TASK DIRECTIONS ->
Because the listing below is to be kept intact, restate all of it word for word.
——————————
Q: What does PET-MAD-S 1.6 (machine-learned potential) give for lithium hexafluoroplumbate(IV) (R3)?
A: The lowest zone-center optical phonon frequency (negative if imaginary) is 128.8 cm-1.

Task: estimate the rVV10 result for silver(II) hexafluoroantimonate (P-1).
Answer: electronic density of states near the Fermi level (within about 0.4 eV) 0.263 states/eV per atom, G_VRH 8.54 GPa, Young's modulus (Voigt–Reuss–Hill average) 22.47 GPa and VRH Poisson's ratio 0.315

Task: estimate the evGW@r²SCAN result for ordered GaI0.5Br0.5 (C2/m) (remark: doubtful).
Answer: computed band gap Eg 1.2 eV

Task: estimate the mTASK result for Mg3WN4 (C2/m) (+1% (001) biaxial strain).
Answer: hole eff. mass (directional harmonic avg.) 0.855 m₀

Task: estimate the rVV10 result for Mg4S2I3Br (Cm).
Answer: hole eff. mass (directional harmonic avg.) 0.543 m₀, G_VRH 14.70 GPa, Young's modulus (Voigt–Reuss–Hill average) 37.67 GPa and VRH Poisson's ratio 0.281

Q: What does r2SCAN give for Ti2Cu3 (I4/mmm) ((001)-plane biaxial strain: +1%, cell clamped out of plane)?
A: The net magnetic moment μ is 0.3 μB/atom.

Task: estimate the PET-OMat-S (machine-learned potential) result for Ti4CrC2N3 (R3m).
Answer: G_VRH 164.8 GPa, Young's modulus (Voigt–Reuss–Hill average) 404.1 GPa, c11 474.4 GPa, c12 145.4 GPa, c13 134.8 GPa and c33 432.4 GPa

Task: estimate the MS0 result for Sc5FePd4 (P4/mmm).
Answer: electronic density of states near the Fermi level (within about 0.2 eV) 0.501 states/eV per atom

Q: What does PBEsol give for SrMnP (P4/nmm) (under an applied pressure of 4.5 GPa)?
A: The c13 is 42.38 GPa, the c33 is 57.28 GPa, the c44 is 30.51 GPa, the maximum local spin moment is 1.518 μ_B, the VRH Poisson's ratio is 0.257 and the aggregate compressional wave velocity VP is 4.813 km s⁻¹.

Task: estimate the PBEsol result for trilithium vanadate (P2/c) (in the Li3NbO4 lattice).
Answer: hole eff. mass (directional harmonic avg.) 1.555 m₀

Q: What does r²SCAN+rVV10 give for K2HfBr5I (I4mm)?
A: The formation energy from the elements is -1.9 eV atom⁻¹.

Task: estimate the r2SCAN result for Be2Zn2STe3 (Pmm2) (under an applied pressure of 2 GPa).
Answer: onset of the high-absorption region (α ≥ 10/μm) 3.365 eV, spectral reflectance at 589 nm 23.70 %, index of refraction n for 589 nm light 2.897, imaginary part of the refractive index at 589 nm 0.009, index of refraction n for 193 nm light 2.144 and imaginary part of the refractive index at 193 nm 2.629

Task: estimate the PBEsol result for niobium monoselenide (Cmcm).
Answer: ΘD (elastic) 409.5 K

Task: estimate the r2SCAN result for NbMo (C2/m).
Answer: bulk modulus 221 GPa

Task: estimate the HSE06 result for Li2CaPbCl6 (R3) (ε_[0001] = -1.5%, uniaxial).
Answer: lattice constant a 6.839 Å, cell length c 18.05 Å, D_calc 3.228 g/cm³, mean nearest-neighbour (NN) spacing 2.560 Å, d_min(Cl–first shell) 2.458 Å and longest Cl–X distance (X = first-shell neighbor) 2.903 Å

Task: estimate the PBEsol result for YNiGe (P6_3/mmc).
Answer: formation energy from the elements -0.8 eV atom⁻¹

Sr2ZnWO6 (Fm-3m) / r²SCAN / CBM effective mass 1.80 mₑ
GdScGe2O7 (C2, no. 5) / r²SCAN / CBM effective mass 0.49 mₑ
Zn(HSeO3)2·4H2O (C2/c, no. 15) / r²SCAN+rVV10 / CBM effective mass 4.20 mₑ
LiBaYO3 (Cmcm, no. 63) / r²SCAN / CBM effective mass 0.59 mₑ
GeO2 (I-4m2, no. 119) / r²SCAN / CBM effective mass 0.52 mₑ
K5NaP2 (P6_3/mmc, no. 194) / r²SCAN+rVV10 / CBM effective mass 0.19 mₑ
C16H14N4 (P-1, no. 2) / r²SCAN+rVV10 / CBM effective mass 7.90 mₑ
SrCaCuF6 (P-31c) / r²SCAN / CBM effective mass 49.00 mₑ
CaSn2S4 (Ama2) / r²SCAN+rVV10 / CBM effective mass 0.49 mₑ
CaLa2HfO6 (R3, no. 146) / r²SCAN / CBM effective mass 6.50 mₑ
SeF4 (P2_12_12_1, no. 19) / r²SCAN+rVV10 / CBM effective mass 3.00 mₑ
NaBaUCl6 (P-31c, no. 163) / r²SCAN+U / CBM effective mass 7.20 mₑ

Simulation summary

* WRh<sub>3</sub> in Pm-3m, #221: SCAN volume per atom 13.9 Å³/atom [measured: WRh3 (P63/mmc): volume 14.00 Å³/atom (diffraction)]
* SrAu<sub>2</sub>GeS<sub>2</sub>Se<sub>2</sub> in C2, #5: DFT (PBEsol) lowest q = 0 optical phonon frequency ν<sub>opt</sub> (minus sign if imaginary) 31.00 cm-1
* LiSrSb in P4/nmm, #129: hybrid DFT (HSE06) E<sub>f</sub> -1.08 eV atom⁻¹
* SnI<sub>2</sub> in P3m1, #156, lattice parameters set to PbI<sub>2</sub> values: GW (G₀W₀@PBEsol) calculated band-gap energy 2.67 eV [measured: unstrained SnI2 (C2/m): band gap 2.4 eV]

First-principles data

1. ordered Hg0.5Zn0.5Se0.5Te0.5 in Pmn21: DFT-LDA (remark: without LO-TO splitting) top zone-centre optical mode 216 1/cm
——————————
TASK RESPONSE ->
Q: What does PET-MAD-S 1.6 (machine-learned potential) give for lithium hexafluoroplumbate(IV) (R3)?
A: The lowest zone-center optical phonon frequency (negative if imaginary) is 128.8 cm-1.

Task: estimate the rVV10 result for silver(II) hexafluoroantimonate (P-1).
Answer: electronic density of states near the Fermi level (within about 0.4 eV) 0.263 states/eV per atom, G_VRH 8.54 GPa, Young's modulus (Voigt–Reuss–Hill average) 22.47 GPa and VRH Poisson's ratio 0.315

Task: estimate the evGW@r²SCAN result for ordered GaI0.5Br0.5 (C2/m) (remark: doubtful).
Answer: computed band gap Eg 1.2 eV

Task: estimate the mTASK result for Mg3WN4 (C2/m) (+1% (001) biaxial strain).
Answer: hole eff. mass (directional harmonic avg.) 0.855 m₀

Task: estimate the rVV10 result for Mg4S2I3Br (Cm).
Answer: hole eff. mass (directional harmonic avg.) 0.543 m₀, G_VRH 14.70 GPa, Young's modulus (Voigt–Reuss–Hill average) 37.67 GPa and VRH Poisson's ratio 0.281

Q: What does r2SCAN give for Ti2Cu3 (I4/mmm) ((001)-plane biaxial strain: +1%, cell clamped out of plane)?
A: The net magnetic moment μ is 0.3 μB/atom.

Task: estimate the PET-OMat-S (machine-learned potential) result for Ti4CrC2N3 (R3m).
Answer: G_VRH 164.8 GPa, Young's modulus (Voigt–Reuss–Hill average) 404.1 GPa, c11 474.4 GPa, c12 145.4 GPa, c13 134.8 GPa and c33 432.4 GPa

Task: estimate the MS0 result for Sc5FePd4 (P4/mmm).
Answer: electronic density of states near the Fermi level (within about 0.2 eV) 0.501 states/eV per atom

Q: What does PBEsol give for SrMnP (P4/nmm) (under an applied pressure of 4.5 GPa)?
A: The c13 is 42.38 GPa, the c33 is 57.28 GPa, the c44 is 30.51 GPa, the maximum local spin moment is 1.518 μ_B, the VRH Poisson's ratio is 0.257 and the aggregate compressional wave velocity VP is 4.813 km s⁻¹.

Task: estimate the PBEsol result for trilithium vanadate (P2/c) (in the Li3NbO4 lattice).
Answer: hole eff. mass (directional harmonic avg.) 1.555 m₀

Q: What does r²SCAN+rVV10 give for K2HfBr5I (I4mm)?
A: The formation energy from the elements is -1.9 eV atom⁻¹.

Task: estimate the r2SCAN result for Be2Zn2STe3 (Pmm2) (under an applied pressure of 2 GPa).
Answer: onset of the high-absorption region (α ≥ 10/μm) 3.365 eV, spectral reflectance at 589 nm 23.70 %, index of refraction n for 589 nm light 2.897, imaginary part of the refractive index at 589 nm 0.009, index of refraction n for 193 nm light 2.144 and imaginary part of the refractive index at 193 nm 2.629

Task: estimate the PBEsol result for niobium monoselenide (Cmcm).
Answer: ΘD (elastic) 409.5 K

Task: estimate the r2SCAN result for NbMo (C2/m).
Answer: bulk modulus 221 GPa

Task: estimate the HSE06 result for Li2CaPbCl6 (R3) (ε_[0001] = -1.5%, uniaxial).
Answer: lattice constant a 6.839 Å, cell length c 18.05 Å, D_calc 3.228 g/cm³, mean nearest-neighbour (NN) spacing 2.560 Å, d_min(Cl–first shell) 2.458 Å and longest Cl–X distance (X = first-shell neighbor) 2.903 Å

Task: estimate the PBEsol result for YNiGe (P6_3/mmc).
Answer: formation energy from the elements -0.8 eV atom⁻¹

Sr2ZnWO6 (Fm-3m) / r²SCAN / CBM effective mass 1.80 mₑ
GdScGe2O7 (C2, no. 5) / r²SCAN / CBM effective mass 0.49 mₑ
Zn(HSeO3)2·4H2O (C2/c, no. 15) / r²SCAN+rVV10 / CBM effective mass 4.20 mₑ
LiBaYO3 (Cmcm, no. 63) / r²SCAN / CBM effective mass 0.59 mₑ
GeO2 (I-4m2, no. 119) / r²SCAN / CBM effective mass 0.52 mₑ
K5NaP2 (P6_3/mmc, no. 194) / r²SCAN+rVV10 / CBM effective mass 0.19 mₑ
C16H14N4 (P-1, no. 2) / r²SCAN+rVV10 / CBM effective mass 7.90 mₑ
SrCaCuF6 (P-31c) / r²SCAN / CBM effective mass 49.00 mₑ
CaSn2S4 (Ama2) / r²SCAN+rVV10 / CBM effective mass 0.49 mₑ
CaLa2HfO6 (R3, no. 146) / r²SCAN / CBM effective mass 6.50 mₑ
SeF4 (P2_12_12_1, no. 19) / r²SCAN+rVV10 / CBM effective mass 3.00 mₑ
NaBaUCl6 (P-31c, no. 163) / r²SCAN+U / CBM effective mass 7.20 mₑ

Simulation summary

* WRh<sub>3</sub> in Pm-3m, #221: SCAN volume per atom 13.9 Å³/atom [measured: WRh3 (P63/mmc): volume 14.00 Å³/atom (diffraction)]
* SrAu<sub>2</sub>GeS<sub>2</sub>Se<sub>2</sub> in C2, #5: DFT (PBEsol) lowest q = 0 optical phonon frequency ν<sub>opt</sub> (minus sign if imaginary) 31.00 cm-1
* LiSrSb in P4/nmm, #129: hybrid DFT (HSE06) E<sub>f</sub> -1.08 eV atom⁻¹
* SnI<sub>2</sub> in P3m1, #156, lattice parameters set to PbI<sub>2</sub> values: GW (G₀W₀@PBEsol) calculated band-gap energy 2.67 eV [measured: unstrained SnI2 (C2/m): band gap 2.4 eV]

First-principles data

1. ordered Hg0.5Zn0.5Se0.5Te0.5 in Pmn21: DFT-LDA (remark: without LO-TO splitting) top zone-centre optical mode 216 1/cm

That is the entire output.